Cavity optomechanics is a branch of physics which focuses on the interaction between light and mechanical objects on low-energy scales. It is a cross field of optics, quantum optics, solid-state physics and materials science. The motivation for research on cavity optomechanics comes from fundamental effects of quantum theory and gravity, as well as technological applications.

The name of the field relates to the main effect of interest, which is the enhancement of radiation pressure interaction between light (photons) and matter using optical resonators (cavities). It first became relevant in the context of gravitational wave detection, since optomechanical effects have to be taken into account in interferometric gravitational wave detectors. Furthermore, one may envision optomechanical structures to allow the realization of Schrödinger's cat. Macroscopic objects consisting of billions of atoms share collective degrees of freedom which may behave quantum mechanically, e.g. a sphere of micrometer diameter being in a spatial superposition between two different places. Such a quantum state of motion would allow to experimentally investigate decoherence, which describes the process of objects transitioning between states which are described by quantum mechanics to states which are described by Newtonian mechanics.
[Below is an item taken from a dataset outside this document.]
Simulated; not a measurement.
{"formula": "Ni2FeV3(PO4)6", "space_group": "P1", "property": "refractive index and optical absorption", "method": {"name": "r²SCAN+U by independent particles, moved to HSE06's gap, without excitons, local fields, phonons or spin–orbit coupling", "program": "dft", "known_error": "We have no test on magnets, and in our tests on 54 other crystals with direct gaps over 1.2 eV, it missed the refractive index measured below the gap by 3% on average."}, "notes": ["HSE06 can hold up moments and open a false gap in a compound that is really a metal, as many with one d electron or a mixed valence are.", "The onsets share the error of HSE06's gap. In our tests on 44 magnetic insulators of 3d metals, HSE06 missed the measured gap, mostly an edge of absorption, by 0.7 eV on average, and was usually too wide.", "The remaining notes are on the crystal's structure and ground state.", "In our tests on oxides, the gap in r²SCAN with a U missed measured ones by 0.5 eV on average, and was about as often too wide as too narrow.", "r²SCAN+U can choose the wrong magnetic order, or give one to a crystal that really has none.", "With a U, an order of the d orbitals can distort a crystal far more than it really does."], "caution": "Some of these results are doubtful; see the notes after them.", "structure": {"cell": {"a": 8.345, "b": 8.359, "c": 8.379, "alpha": 61.15, "beta": 61.3, "gamma": 61.3}, "sites": [["Ni", "1a", 0, 0, 0], ["Ni", "1a", 0.4999, 0.4993, 0.4985], ["Fe", "1a", 0.1422, 0.1422, 0.1419], ["V", "1a", 0.3568, 0.3562, 0.355], ["V", "1a", 0.644, 0.6434, 0.6413], ["V", "1a", 0.8574, 0.8605, 0.8593], ["P", "1a", 0.0438, 0.7489, 0.4542], ["P", "1a", 0.2503, 0.5436, 0.9539], ["P", "1a", 0.4552, 0.0433, 0.7488], ["P", "1a", 0.544, 0.9555, 0.2502], ["P", "1a", 0.7496, 0.4559, 0.0422], ["P", "1a", 0.9549, 0.2499, 0.5424], ["O", "1a", 0.0076, 0.8101, 0.6126], ["O", "1a", 0.0518, 0.9068, 0.2567], ["O", "1a", 0.0924, 0.7417, 0.9451], ["O", "1a", 0.1159, 0.3222, 0.4947], ["O", "1a", 0.1848, 0.387, 0.9891], ["O", "1a", 0.2438, 0.5857, 0.4344], ["O", "1a", 0.2579, 0.0513, 0.9062], ["O", "1a", 0.3225, 0.4947, 0.115], ["O", "1a", 0.3872, 0.9917, 0.1842], ["O", "1a", 0.4136, 0.5616, 0.7553], ["O", "1a", 0.4384, 0.2426, 0.5853], ["O", "1a", 0.4949, 0.1164, 0.3231], ["O", "1a", 0.5043, 0.8832, 0.6751], ["O", "1a", 0.5604, 0.7563, 0.4135], ["O", "1a", 0.5864, 0.4371, 0.2416], ["O", "1a", 0.6123, 0.0076, 0.8146], ["O", "1a", 0.6759, 0.5046, 0.8821], ["O", "1a", 0.7422, 0.9467, 0.0942], ["O", "1a", 0.7556, 0.4124, 0.5606], ["O", "1a", 0.8124, 0.6141, 0.0084], ["O", "1a", 0.8829, 0.675, 0.5013], ["O", "1a", 0.9071, 0.2582, 0.0509], ["O", "1a", 0.9458, 0.0917, 0.7408], ["O", "1a", 0.9906, 0.1843, 0.3863]], "relaxed_in": "r²SCAN+U (U = 2.4 eV on Ni, 2.5 eV on Fe and 1 eV on V)", "starting_structure": "a calculated one from the Materials Project"}, "values": {"refractive_index_at_long_wavelengths": 1.9, "electronic_permittivity": 3.62, "refractive_index_at_589_nm": 1.79, "refractive_index_at_589_nm_by_polarisation": {"at 43° from c": 1.63, "at 22° from b": 1.82, "at 39° from a": 1.91}, "birefringence_at_long_wavelengths": 0.055, "birefringence_at_589_nm": 0.276, "abbe_number": null, "onset_of_direct_absorption_at_1_per_μm_eV": 1.73, "onset_above_band_gap_eV": 0.0, "onset_of_direct_absorption_at_10_per_μm_eV": 1.74, "direct_absorption_at_589_nm_per_μm": 0.61, "efficiency_of_an_ideal_solar_cell_0.5_μm_thick_by_direct_absorption_percent": 17.2}, "ground_state": {"method": "r²SCAN+U", "program": "dft", "energy_above_hull_meV_per_atom": 17, "magnetic_order": "antiferromagnetic", "kind_of_order_is_decided_in_this_method": false}, "notes_on_the_results": {"notes": ["Every transition is moved up by 1.30 eV, which makes the least direct gap 1.73 eV, as in HSE06. That is also its band gap.", "The transition across r²SCAN+U's least direct gap is forbidden or nearly so: its Kane energy 2|p|²/m is under 0.01 eV. No transition at that point up to 3.0 eV higher has a mean Kane energy of 1 eV. But absorption is strong just above that gap, so the transition across the least direct gap doesn't describe the edge.", "Up to 9 eV, the mean ε₂, smoothed by 0.1 eV, has 5 peaks, of which the lowest in energy and the most prominent are 1.2 at 1.8 eV, 2.1 at 4.2 eV, 2.7 at 5.0 eV and 2.0 at 7.6 eV.", "Light of 589 nm lies above the direct gap, so the index there is the real part of a complex one, which we haven't tested and which can change fast with the wavelength. The mean index doesn't rise from 656 nm to 486, where it is 2.05 and 2.01, so it has no Abbe number.", "Sunlight (AM1.5G) offers 21.7 mA/cm² above the band gap of 1.73 eV, of which a film 500 nm thick on a mirror, with no reflection at its front, absorbs 13.2. With only the radiative loss of a perfect absorber with that gap, a film's efficiency would be 17.2%. That is as uncertain as the absorption near the edge.", "The shift exceeds the gap that it corrects, so the strength of the absorption near the edge is uncertain. Where that absorption is strong, the index is uncertain too, even at long wavelengths. In a magnet one shift for all transitions is crude, and those within an ion's own shell, which colour many such crystals, are missing.", "The remaining notes are on the crystal's structure and ground state.", "The crystal's structure is within 0.1 Å of space group R3.", "The crystal's relaxation began in space group R3 with 36 atoms in the primitive cell, and didn't keep that symmetry.", "The magnetic order is undecided, since the lowest states are too close to rank with confidence."]}, "run_times": {"this_property": ["HSE06 single point with band energies (72 atoms, 6 k-points, bands at 8 k-points, spin-polarised): 6.8 min on 32 vCPUs (AMD EPYC).", "r²SCAN+U single point with independent-particle optics (72 atoms, 72 k-points, 36-point k-mesh for the optics, 517 bands, k·p interpolation between the k-points, spin-polarised): 11 min on 16 vCPUs (AMD EPYC).", "r²SCAN+U single point with independent-particle optics (72 atoms, 72 k-points, 1 k-point for the optics, 141 empty bands, spin-polarised): 55 min on 16 vCPUs (AMD EPYC).", "Together these used 21 vCPU-hours."]}}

Optomechanical structures pave a new way for testing the predictions of quantum mechanics and decoherence models and thereby might allow to answer some of the most fundamental questions in modern physics.

There is a broad range of experimental optomechanical systems which are almost equivalent in their description, but completely different in size, mass and frequency, ranging from attograms and gigahertz to kilograms and hertz. Cavity optomechanics was featured as the most recent milestone of photon history in nature photonics along well established concepts and technology like Quantum information, Bell inequalities and the laser.